German architect. He studied in Breslau and Berlin, and worked at the latter place under Karl Friedrich Schinkel. From 1833 he was the leading architect of the cathedral at Cologne which was to be completed. At Cologne, he was next to Vincenz Statz (1819-1898) the most important practical representative of Gothic architecture. From the time it was recognized that the completion of the great cathedral at Cologne was the task which would bring the highest honour to the Gothic style, so Schinkel's school was drawn on to carry out the work. Zwirner was called to Cologne for this task.

After the work of restoration was finished, Zwirner presented his plans for the completion of the structure in 1841 to King Frederick William IV. Upon the approval of the plans the work began the next year, and it was completed by Zwirner's able successor, Karl Eduard Richard Voigtel (1829-1902).

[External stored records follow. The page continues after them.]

First-principles data

An As substitutional on O in β-gallia (C2/m, #12) (charge 0, spin 1/2, on the O site with 3 Ga at a mean 1.91 Å, about Cs symmetry, nucleus: O with 4 Ga at 1.84 to 2.19 Å, 2.94 Å from the atom with the most spin) was studied in hybrid DFT (HSE06) (remark: this charge is never the stable one), where its isotropic hyperfine interaction with the oxygen-17 nucleus equals -21.3 MHz, its ¹⁷O axial hyperfine parameter b with A∥ = a + 2b equals -4.48 MHz, its CQ(¹⁷O) equals -2.35 MHz, its quadrupole asymmetry parameter equals 0.13, its spin-up minus spin-down electron count in the atom's Voronoi cell equals 0.027 electrons and its s contribution to the site's PAW-sphere spin magnetisation equals 0.003 electrons.
Mg on Si's site next to a vacancy of O in α-quartz SiO2 (P3221) (charge +1, spin 1/2, about C1 symmetry, nucleus: Si with 4 O at 1.59 to 1.67 Å, 1.67 Å from the atom with the most spin) was studied in hybrid DFT (HSE06) (remark: HSE06, which gave the structure, may spread the hole too far), where its spin-up minus spin-down electron count in the atom's Voronoi cell equals -0.010 electrons, its s contribution to the site's PAW-sphere spin magnetisation equals -0.004 electrons, its PAW-sphere p spin population of the atom equals -0.010 electrons and its d-orbital spin population in the atom's PAW sphere equals -0.001 electrons.
Within DFT (r2SCAN), Al2LaGe2 (P-3m1, #164) (r2SCAN-optimized geometry) is found to have a Sharvin conductance per unit area through the (0001) plane of 0.177 ×10¹⁵ S/m², a Sharvin conductance per unit area through the (10-10) plane of 0.493 ×10¹⁵ S/m², a Sharvin conductance per unit area through the (11-20) plane of 0.496 ×10¹⁵ S/m² and a Sharvin conductance per unit area through the (10-11) plane of 0.443 ×10¹⁵ S/m².
Within DD-r2SCAN, an As substitutional on O in monoclinic zirconium oxide (P21/c, #14) (most stable configuration of each charge state) (remark: not checked against measurements) is found to have a lowest principal value of the defect elastic dipole, q = +1, Fermi energy at the valence-band maximum (expansion positive) of 11.8 eV, an intermediate principal double-force moment of the defect (elastic dipole, positive = expansive), charge +1, Fermi level at the top of the valence band of 15.0 eV and a largest principal value of the elastic dipole tensor in charge state +1 with the Fermi level at the VBM (positive for lattice expansion) of 24.6 eV.
Within rev-vdW-DF2, the reaction Al(C2H5)3Cl* → Al(C2H5)2Cl* + C2H5* on Al-terminated γ-TiAl(110) (remark: this method missed its lab check; only an estimate, as no saddle converged) is found to have an Ea from the adsorbed reactant of 0.44 eV.
Within HSE06 (relaxed in HSE06) + transition-state theory with r2SCAN prefactors, O vacancy in amorphous Ga–Zn–O with a cation ratio Ga:Zn of 5:1 (S3 (174-atom structural model)) (remark: a learned potential made the glass; not checked against measurements; corrected for the glass's own relaxation) is found to have a log10 of the defect diffusivity in cm²/s, charge +2, 100 °C of -22.1, a log10 of the defect diffusivity in cm²/s, charge +2, 200 °C of -17.7, a log10 of the defect diffusivity in cm²/s, charge +2, 300 °C of -14.9 and a log10 of the defect diffusivity in cm²/s, charge +2, 400 °C of -12.9.
Within optB88-vdW on rev-vdW-DF2 geometries, an ordered monolayer of the amine C12H27N (R-NH2 → RNH2*, R = dodecyl) on clean Mo(110) (grafting density 4.09 molecules/nm², 2 per simulation cell) (remark: this kind of calculation missed its lab check; such changes were mostly too negative; noisy by about 0.05 eV) is found to have a work function shift relative to the uncoated surface of -2.45 eV.
the reaction CH2C* + O* → CHC* + OH* on the Rh(211) surface was studied in rev-vdW-DF2 (remark: not checked against measurements), where its energy of reaction with all species adsorbed separately equals -0.63 eV.
adsorbed SiBr4 on Si-terminated tetragonal WSi2(112) was studied in detailed balance with unit sticking on r2SCAN+rVV10//rev-vdW-DF2 (remark: the same calculation in rev-vdW-DF2 missed its lab check on binding energies), where its common logarithm of the desorption rate coefficient k_des in s⁻¹ at 200 °C equals 11.5, its common logarithm of the desorption rate coefficient k_des in s⁻¹ at 300 °C equals 12.3 and its common logarithm of the desorption rate coefficient k_des in s⁻¹ at 400 °C equals 12.8.
the breaking of the silicon-silicon bond in Si(SiH3)2(OH)-SiH3 (a molecular model of silicon) by the HF2⁻ ion in water (associative pathway, 6 additional explicit waters, etchant concentration 1 mol/L) was studied in ωB97M-V/SMD//B3LYP-D4 (remark: this method missed its lab check), where its ΔE_elec of the reactant complex vs. separated reactants equals -31.5 kJ/mol, its ΔE_elec of TS1 (Si-F formation) vs. separated reactants equals 4.1 kJ/mol, its Eel(adduct intermediate) − Eel(separated reactants) equals -10.8 kJ/mol, its electronic energy of the second transition state relative to the separated reactants (Si-Si breaks and H transfer) equals 40.3 kJ/mol and its electronic energy of the post-reaction complex with respect to the separated reactants equals -142.3 kJ/mol.
A Sb substitutional on Ga in CuAu-ordered AlGaAs2 (P-4m2, #115) (ordered alloy) was studied in hybrid DFT (HSE06), where its highest stable charge state equals 2 e and its lowest stable net charge equals 0.00 e.
An F atom (bonded to Zr) of intact adsorbed ZrF4 on hydroxylated α-Al2O3(0001) termination with 15.3 μ-OH/nm² (θ = 0.73 nm⁻²) was studied in HSE06 ΔSCF on r2SCAN+rVV10 geometries (remark: its lab check passed, but had no case like this), where its F 1s XPS peak position on a binding-energy scale zeroed at the adsorbate-free surface's vacuum level and calibrated with one measured line equals 687.58 eV.
The reaction C6H12BO3* + H* → C6H13BO3 at a full inhibitor layer of pinacolborane (bound by HBpin + H* → BC6H12O2* + H2; 3.3 per nm²) on amorphous HfO2 with 6.7 OH/nm² (surface cell area 1.19 nm²) was studied in rev-vdW-DF2//r2SCAN+rVV10 (remark: r2SCAN+rVV10 missed its lab check on layers' densities and losses; one patch of a glass that a learned potential made), where its energy barrier equals 1.11 eV, its reaction energy before product desorption equals 0.75 eV, its ΔE_rxn (separated products) equals 1.97 eV and its product desorption energy equals 1.23 eV.
An H atom (neighbours In at 1.89 Å (which has 5 O), Zn at 2.01 Å (4 O), In at 2.04 Å (5 O); nearest O at 2.52 and 2.55 Å) at interstitial H (charge -1; as H on metal; nearest metals In at 1.9 Å, Zn at 2.0 Å, In at 2.0 Å, Ga at 3.2 Å and In at 3.5 Å) in amorphous In-Ga-Zn oxide (In:Ga:Zn = 4:1:1) was studied in DFT (r2SCAN) (remark: such values missed their lab check, which had only other elements; a learned potential made the glass; usually not the lowest form at this charge), where its C_Q(²H) equals 0.028 MHz and its η (EFG) equals 0.83.
Within B2GP-PLYP-D3(BJ)//ωB97X-D3(BJ), the gas-phase dissociative electron attachment e⁻ + SiCl3(SH) → SiCl2(SH)⁻ + Cl (remark: not checked against measurements) is found to have a thermodynamic energy threshold E_thr at 0 K of 1.95 eV.
An O atom (bonded to 3 In and 1 Ga; 3.98 Å from the defect) at interstitial H (charge -1; as a hydroxyl; nearest metals In at 2.6 Å, In at 2.6 Å, In at 2.7 Å, Ga at 2.8 Å and Ga at 2.9 Å) in amorphous In-Ga oxide (In:Ga = 3:1) was studied in DFT (r2SCAN) (remark: such values missed their lab check; a learned potential made the glass; it may ionize in a larger cell; metals trap two of the electrons, and in HSE06 such forms are almost never as stable as charge +1), where its ¹⁷O quadrupolar coupling constant C_Q equals -2.30 MHz and its η (EFG) equals 0.10.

What he had learned from his work on the cathedral of Cologne, Zwirner used in designs of his own with the same fine skill and energy. His best building is probably the church of St. Apollinaris at Remagen. He also built a church at Mülheim on the Rhine, and one at Elberfeld. He restored the castle of Argenfels on the Rhine, built the castle of Herdringen in the style of the ancient fortress castles on the Rhine for Count von Furstenberg, and also the Moyland Castle near Kleve. His last work was the magnificent, 1861 Moorish Revival Glockengasse Synagogue at Cologne.